This is a heating curve for 1kg of water. Starting at -50ºC, we add heat, and the ice warms up (A). When it gets to 0ºC, it stops warming because the heat we are applying is being used to change state from solid to liquid (B). Only when the ice is melted will the water heat up. At 100ºC we get a similar stop to warming and a further change of state, from liquid to vapour (D). The key here is that it takes much more energy to evaporate the water than to melt it. This is a physical reaction, so it is reversible. If we run it in reverse, we get the same amount of heat out at each step as we put in.

 

On a sunny February day in Hakuba we can expect about 14 Mega Joules of energy to land on every square metre of snow, but 80% of that energy is reflected back up, leaving 20% (2.8 MJ) to do heating.

 

2.8 (MJ) / 0.334 (MJ kg-1) = 8.4 (kg)

 

We can melt 8.4kg of ice.

 

The next day we have 10cm of rain (a lot) we get 100kg per m2. If the rain was at 10ºC (warm for February) and we cool the rain to OºC we can extract:

 

100 (kg) x 0.00418 (MJ.kg-1. ºC-1) x 10 (ºC) = 4.18 (MJ)

 

and

 

4.18 (MJ) / 0.334 (MJ.kg-1) = 12.5 (kg)

 

We can melt 12.5kg of ice.

 

(The numbers look a little different because I am using only MJ now, and I've upped the rainfall from 1 to 10cm).

 

We still have some solar radiation though, 2-3 MJ m-2. 20% of that gives about

 

0.5 (MJ) / 0.334 (MJ kg-1) = 1.5 (kg)

 

12.5kg + 1.5kg = 14kg

 

So, a heavy rain can melt about 60% more snow than a sunny day.

 

One litre of dew over an area of 1m2 equates to a 1mm film.
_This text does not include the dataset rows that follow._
When Sr2ScAuO6 (Fm-3m) is calculated with LDA, the mean electronic relative permittivity is 5.954, the long-wavelength refractive index (mean over directions) is 2.440 and the birefringence (extraordinary less ordinary index) is 0.000.
We ran AM05 on Al2O6W (P-31m) (-3.6% biaxial strain in the (0001) plane) and found that its mean electronic relative permittivity is 5.267, its long-wavelength refractive index (mean over directions) is 2.295 and its birefringence (extraordinary less ordinary index) is 0.257.
When MgSe3Zn2 (Cmc21) is calculated with HLE16, the mean electronic relative permittivity is 4.540 and the long-wavelength refractive index (mean over directions) is 2.131.
We ran PBEsol on AgO3SVZn (P1) and found that its mean electronic relative permittivity is 5.461 and its long-wavelength refractive index (mean over directions) is 2.337.
When AlGa3In2N6 (P1) is calculated with r2SCAN+D3(BJ), the mean electronic relative permittivity is 5.939 and the long-wavelength refractive index (mean over directions) is 2.437.
When GeLiNO (Pmmn) is calculated with r2SCAN+D3(BJ), the mean electronic relative permittivity is 4.731 and the long-wavelength refractive index (mean over directions) is 2.175.
We ran r2SCAN on CsF5K3Rb (Cm) and found that its mean electronic relative permittivity is 2.050 and its long-wavelength refractive index (mean over directions) is 1.432.
When AgAuCa2Te6Y2 (Amm2) is calculated with r2SCAN (remark: doubtful), the mean electronic relative permittivity is 8.965 and the long-wavelength refractive index (mean over directions) is 2.994.
When CaMg2S3 (C2/m) is calculated with PBEsol, the mean electronic relative permittivity is 5.495 and the long-wavelength refractive index (mean over directions) is 2.344.
We ran LDA on BrCsI3PbRb (Imm2) (remark: doubtful) and found that its mean electronic relative permittivity is 4.383 and its long-wavelength refractive index (mean over directions) is 2.094.
When Ag6F8Sr (R-3) (+1.5% uniaxial strain along [1-100]) is calculated with PBEsol (remark: doubtful), the mean electronic relative permittivity is 4.156 and the long-wavelength refractive index (mean over directions) is 2.039.
We ran r2SCAN+D3(BJ) on Ba2O5W (Pnma) and found that its mean electronic relative permittivity is 4.221 and its long-wavelength refractive index (mean over directions) is 2.054.
We ran GAM on Ga2Te3 (I41md) (remark: doubtful) and found that its mean electronic relative permittivity is 7.485 and its long-wavelength refractive index (mean over directions) is 2.736.
We ran PBEsol on GePbSi3C4Sn (P1) (remark: doubtful) and found that its mean electronic relative permittivity is 12.58 and its long-wavelength refractive index (mean over directions) is 3.547.
We ran r2SCAN on Br3CaLi (R3c) and found that its mean electronic relative permittivity is 3.083, its long-wavelength refractive index (mean over directions) is 1.756 and its birefringence (extraordinary less ordinary index) is -0.001.
We ran PBEsol on K2CaZn2Te4 (C2/m) (remark: doubtful) and found that its mean electronic relative permittivity is 6.314 and its long-wavelength refractive index (mean over directions) is 2.513.
When BaSrMgAs2 (Cmc21) (at 0.5 GPa) is calculated with PBEsol (remark: doubtful), the mean electronic relative permittivity is 9.321 and the long-wavelength refractive index (mean over directions) is 3.053.
We ran r2SCAN+D3(BJ)-ATM on NbO4Sb (I41/a) and found that its mean electronic relative permittivity is 7.223, its long-wavelength refractive index (mean over directions) is 2.688 and its birefringence (extraordinary less ordinary index) is -0.258. In experiments on NbO4Sb (stibiocolumbite, Pna21), the refractive index is 2.419 (at 589 nm, middle principal value, natural mineral, may contain Ta).
When PbSe2Te2Zn3 (Cm) is calculated with PBEsol, the mean electronic relative permittivity is 10.17 and the long-wavelength refractive index (mean over directions) is 3.189.
When AlN3Y2 (Immm) is calculated with r2SCAN, the mean electronic relative permittivity is 7.705 and the long-wavelength refractive index (mean over directions) is 2.776.
We ran SOGGA11 on O9Sr3W2 (R-3m) and found that its mean electronic relative permittivity is 4.514, its long-wavelength refractive index (mean over directions) is 2.125 and its birefringence (extraordinary less ordinary index) is -0.119.
We ran r2SCAN on Ba2CaNb2O9Sr (P-3m1) and found that its mean electronic relative permittivity is 4.161, its long-wavelength refractive index (mean over directions) is 2.040 and its birefringence (extraordinary less ordinary index) is -0.089.
When Mg3N4SnSr (Cm) is calculated with PBEsol (remark: doubtful), the mean electronic relative permittivity is 6.540 and the long-wavelength refractive index (mean over directions) is 2.557.
We ran PBEsol on CaO3SSr3 (Amm2) and found that its mean electronic relative permittivity is 4.330 and its long-wavelength refractive index (mean over directions) is 2.081.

If we can precipitate a litre of dew from the air directly to the snow surface:

 

1 (kg) x 2.26 (MJ.kg-1) = 2.26 (MJ)

 

and:

 

2.26 (MJ) / 0.334 (MJ kg-1) = 6.7 (kg)

 

1 litre of dew releases enough heat to melt 6.7kg of ice (step D on the cooling curve), whereas it takes 100 litres of rain to melt 14kg.

 

Converting from ice to snow thickness loss we have

 

. . Fresh snow (d 0.2). . . Spring snow (d 0.5)

 

Sun. . . 4.2cm . . . . .. . . . . 1.7cm

Rain . . 7 cm . . . . . . . . . . 2.8cm

Dew. . . 3.35cm . . . . . . . . . 1.34cm

 

So, whichever way we cut the numbers, 1mm of dew can melt the about same amount of snow as a sunny day, but you need about 6cm of rain water to do the same work. When we have rain, we have dew. The rain itself tells us that the air temperature is below the dew point, but we don't see the dew because it is raining.

 

A couple of other things. If the snow is fresh, then the rain will compact it and deflate the top surface of the snow (apparent melting). Also it will warm the snow if it is frozen, and it will increase the rate at which heat is conducted through the snow.

 

I hope this is clearer. It's not hard. There's no maths here, just arithmetic, so don't be frightened.